Shares in housebuilding companies were lifted on Monday after Theresa May said the government will plough a further £10bn into extending the Help to Buy scheme.

An extension to the scheme, which was launched by former Chancellor George Osborne to attempt to stimulate more housebuilding but has instead been found to increase demand and house prices, will be announced as part of the Budget on 22 November, the Prime Minister said on the opening day of the Conservative party conference, though without explaining the planned source of the funds.

The Help to Buy scheme provides government loans to enable people to buy a house with as little as a 5% deposit, with the government reclaiming its cash when the property is sold.

This £10m of additional funding is estimated to support the purchase of 135,000 homes and should underpin new build housing demand by a further four years through to either 2022 or 2025, according to different sector analysts.

An extension of the scheme, however, came in for criticism from other City analysts and property experts, and followed research this year that calculated 57% of those who signed up to the scheme could have afforded to buy without access to the scheme.

Broker N+1Singer noted that there had been comments around a possible cut to the upper value limit of £600,000 and maybe halving it.

A Help to Buy extension "will do nothing to increase the supply of housing", said free market thinktank the Adam Smith Institute, and will only serve to increase house prices.

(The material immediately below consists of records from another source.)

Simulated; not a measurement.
{"formula": "C16H12MnN2O4", "space_group": "P-1", "property": "altermagnetism and spin splitting", "method": {"name": "r²SCAN+rVV10", "program": "dft", "known_error": "Its classing of a given order agreed with a second analysis for all 137 antiferromagnets in our tests, so it is as sure as the calculated order and structure."}, "notes": ["The remaining notes are on the crystal's structure and ground state.", "Without a U, the gap in r²SCAN+rVV10 of a compound with moments on an open d shell can be several times too narrow.", "r²SCAN+rVV10 can choose the wrong magnetic order, or give one to a crystal that really has none."], "structure": {"cell": {"a": 4.914, "b": 7.838, "c": 9.495, "alpha": 69.05, "beta": 79.76, "gamma": 74.23}, "sites": [["N", "2i", 0.0412, 0.8127, 0.8503], ["H", "2i", 0.0746, 0.5218, 0.5915], ["H", "2i", 0.136, 0.7397, 0.3512], ["H", "2i", 0.2514, 0.5176, 0.1716], ["H", "2i", 0.2754, 0.3137, 0.0172], ["H", "2i", 0.3557, 0.9262, 0.7035], ["H", "2i", 0.3944, 0.1827, 0.5214], ["Mn", "1a", 0, 0, 0], ["C", "2i", 0.059, 0.607, 0.6619], ["C", "2i", 0.1216, 0.415, 0.2068], ["C", "2i", 0.1286, 0.3068, 0.1175], ["C", "2i", 0.2203, 0.8297, 0.7248], ["C", "2i", 0.2317, 0.7355, 0.623], ["C", "2i", 0.3385, 0.7696, 0.3529], ["C", "2i", 0.4111, 0.7751, 0.4806], ["C", "2i", 0.5027, 0.8167, 0.2027], ["O", "2i", 0.2487, 0.1601, 0.8092], ["O", "2i", 0.3783, 0.8282, 0.0924]], "relaxed_in": "r²SCAN+rVV10", "starting_structure": "a measured one from the Crystallography Open Database"}, "values": {"is_altermagnet": false, "largest_spin_moment_within_a_sphere_μB": 4.14}, "ground_state": {"method": "r²SCAN+rVV10", "program": "dft", "energy_above_hull_meV_per_atom": 219, "magnetic_order": "antiferromagnetic"}, "notes_on_the_results": {"notes": ["In the calculated order, spins are opposed in all of the Mn–Mn pairs at 4.91 Å. The real crystal's pattern can be another.", "It isn't an altermagnet, since a translation takes one spin's atoms to the other's, which makes the two spins' bands the same at every k-point. None of the orders that were searched is one.", "The remaining notes are on the crystal's structure and ground state.", "Its volume ends 5% smaller than in the measured structure from which it began. The calculation leaves out thermal and zero-point expansion."]}}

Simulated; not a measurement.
{"formula": "K5CoO2Te", "space_group": "P4/mmm", "property": "band gap and magnetic moments under pressure", "method": {"name": "r²SCAN+rVV10, from cells of slightly less and more volume with the shape and atoms relaxed, at 0 K", "program": "dft", "known_error": "In our tests of r²SCAN on nine mostly stiff crystals without moments, the gap's dE/d ln V was on average 1.0 eV from the measured one and its dE/dP 7 meV per GPa, though a soft crystal's error per GPa can be many times that, and those tests say nothing of a magnet's slopes."}, "notes": ["The slopes leave out spin–orbit coupling, which can change them.", "The remaining notes are on the crystal's structure and ground state.", "Without a U, the gap in r²SCAN+rVV10 of a compound with moments on an open d shell can be several times too narrow.", "r²SCAN+rVV10 can choose the wrong magnetic order, or give one to a crystal that really has none."], "caution": "Some of these results are doubtful; see the notes after them.", "values": {"gap_slope_with_pressure_meV_per_GPa": 42.4, "gap_slope_with_log_volume_eV": -1.1, "least_direct_gap_slope_with_log_volume_eV": -1.1, "log_moment_slope_with_log_volume": 0.14, "hydrostatic_bulk_modulus_GPa": 25.9}, "structure": {"cell": {"a": 5.363, "c": 8.81}, "sites": [["K", "1a", 0, 0, 0], ["K", "4i", 0, 0.5, 0.2733], ["Co", "1b", 0, 0, 0.5], ["O", "2g", 0, 0, 0.3031], ["Te", "1c", 0.5, 0.5, 0]], "relaxed_in": "r²SCAN+rVV10", "starting_structure": "a calculated one, made by putting other elements into a structure from the Materials Project or the Crystallography Open Database and relaxing it with the learned potential PET-OMat"}, "ground_state": {"method": "r²SCAN+rVV10", "program": "dft", "energy_above_hull_meV_per_atom": 0, "band_gap_eV": 0.73, "band_gap_with_spin_orbit_eV": 0.7, "magnetic_order": "antiferromagnetic"}, "notes_on_the_results": {"notes": ["With 2% less and more volume (steps of 0.02 in ln V), and the shape and atoms relaxed, in the same magnetic order, the pressure changes by +0.54 and −0.49 GPa, which is a bulk modulus of 25.9 GPa. Each 1% of volume changes a by 0.38% and c by 0.24%.", "The r²SCAN+rVV10 gap changes by +22 meV when squeezed and by −22 meV when stretched, so dE/d ln V is −1.10 eV and dE/dP is 42.4 meV per GPa.", "The gap stays direct, so the least direct gap has nearly the same slope.", "The integral of the spin density's size, which is 0.28 μB per atom, changes by −0.28% when squeezed and by +0.29% when stretched, so d ln m/d ln V is 0.14.", "Its elastic constants didn't settle whether the structure is mechanically stable, and these results are for it with its symmetry kept."]}, "run_times": {"this_property": ["r²SCAN+rVV10 relaxation in a fixed cell, 5 runs (18 atoms, 75 k-points, spin-polarised): from 16 s (1 step) to 24 s (3 steps) on 16 vCPUs (Intel Xeon), summing to 1.7 min.", "r²SCAN+rVV10 single point with band energies, 3 runs (18 atoms, 75 k-points, bands at 18 k-points, spin-polarised): 15 to 44 s each on 16 vCPUs (Intel Xeon), summing to 78 s.", "Together these used 48 vCPU-minutes."]}}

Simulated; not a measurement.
{"formula": "LiSrScF6", "space_group": "P-31c", "property": "spin–orbit splittings at the band edges", "method": {"name": "r²SCAN with spin–orbit coupling", "program": "dft", "known_error": "In our tests on 11 semiconductors with no atom heavier than tellurium, r²SCAN's split-off energies were typically 5% under the measured ones (in Carrier and Wei, arXiv:cond-mat/0403409), while its gaps are usually too narrow, and its spin splittings have had only one test against measurement (Sakano et al., arXiv:1205.3005)."}, "notes": ["The bands, and so the gap, were made self-consistent with spin–orbit coupling, with no atom moved.", "The crystal has an inversion, which with time reversal keeps every level twofold, so no band's spins are split.", "Coordinates of k are in the reciprocal axes of the conventional cell.", "The remaining notes are on the crystal's structure and ground state.", "The gap of a halide in r²SCAN is typically 25 to 35% too narrow, by our tests."], "values": {"r²SCAN_gap_without_the_coupling_eV": 7.99, "r²SCAN_gap_with_the_coupling_eV": 7.98, "valence_top_at": "near k = (0.25, 0.17, 0.17)", "conduction_bottom_at": "near k = (0.36, 0.28, 0.44)", "valence_spin_splitting_meV": 0, "valence_spin_splitting_coefficient_α_eV_Å": 0, "conduction_spin_splitting_meV": 0, "conduction_spin_splitting_coefficient_α_eV_Å": 0}, "structure": {"cell": {"a": 5.274, "c": 10.509}, "sites": [["Li", "2c", "1/3", "2/3", 0.25], ["Sr", "2b", 0, 0, 0], ["Sc", "2d", "2/3", "1/3", 0.25], ["F", "12i", 0.0024, 0.3653, 0.6432]], "relaxed_in": "r²SCAN", "starting_structure": "a calculated one from the Alexandria database"}, "ground_state": {"method": "r²SCAN", "program": "dft", "energy_above_hull_meV_per_atom": 28, "magnetic_order": "none"}, "notes_on_the_results": {"notes": ["Without the coupling, neither edge is a threefold level that lies clear of the other bands, so no split-off energy is given."]}, "run_times": {"this_property": ["r²SCAN+SOC single point with band energies (18 atoms, 48 k-points, with a search for the band edges over many further k-points): 18 s on 16 vCPUs (Intel Xeon)."]}}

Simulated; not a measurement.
{"formula": "Ta4NbW4", "space_group": "I4/mmm", "property": "Bader charges", "method": {"name": "r²SCAN, with Bader's analysis of the density", "program": "our DFT code", "known_error": "In our tests on over 100 crystals, our DFT code's and VASP's mean charges of an element differed by 0.01 e in the median, and by about 0.3 e at most, in perchlorates, where our DFT code's match a calculation with all the electrons."}, "notes": ["A Bader charge is not an oxidation state: in a salt it's usually smaller, and in an alloy it also counts how the atoms share the space.", "Our own script averages the atoms' charges, and gives any maximum of the density on a bond between two like atoms of a non-metal or metalloid to those atoms.", "Electrons between the atoms, as in an electride, count as an atom's unless the density has a maximum there.", "The values leave out spin–orbit coupling."], "structure": {"cell": {"a": 9.73, "c": 3.217}, "sites": [["Ta", "8h", 0.3337, 0.3337, 0], ["Nb", "2a", 0, 0, 0], ["W", "8i", 0.3387, 0, 0]], "relaxed_in": "r²SCAN", "starting_structure": "a calculated one from the Alexandria database"}, "values": {"mean_charges_e": {"Ta": 0.4, "Nb": 0.19, "W": -0.45}, "mean_basin_volumes_Å3": {"Ta": 16.0, "Nb": 15.8, "W": 18.1}}, "ground_state": {"method": "r²SCAN", "program": "our DFT code", "energy_above_hull_meV_per_atom": 37, "magnetic_order": "none"}, "run_times": {"this_property": ["Our DFT code, r²SCAN single point with Bader charges (9 atoms, 648 k-points): 51 s on 4 vCPUs (AMD EPYC)."]}}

Robin Hardy, an analyst at Shore Capital, said: "We strongly believe that this scheme is a major market distortion and how it really only benefits the house builders in allowing them to boost their profits and cash flows while failing to deliver the increase in housing output that the politicians want and the country needs.

"This is a demand stimulus that is naturally inflationary when what the country needs and what potential home owners want is supply stimulus."

If £10bn is added to the unutilised funds of £5.4bn at June 2017 at the £2.5bn-a-year current rate of use, the money will run out in the second quarter of 2022, Hardy said, or sooner if the rate of use continues to expand.

He also suggested that, with little substance over how the extension is being funded, it is possible that the government may be "raking over old coals and that there is not actually much new money being committed", though he felt it will almost certainly be taken positively by the sector.

Indeed it was, with Barratt Developments, Persimmon, Taylor Wimpey, Berkeley, Bovis, McCarthy & Stone, Bellway, Redrow and Crest Nicholson all racking up gains on Monday morning.

However, Chris Millington at Numis said with £2.1 of equity loans granted in 2016 and £1.36bn in the first half of 2017, the current run-rate suggested the additional funds "should extend the scheme by a further 4/5 years through to circa 2025".

Since the Help to Buy scheme was launched in April 2013 and June 2017, it has been used to aid the purchase of 134,558 new homes, with equity loans amounting to £6.7bn.

The mean purchase price of properties bought under the scheme was £240,530, and the mean equity loan was £49,963. Roughly 81% of the loans have been used by first-time-buyers.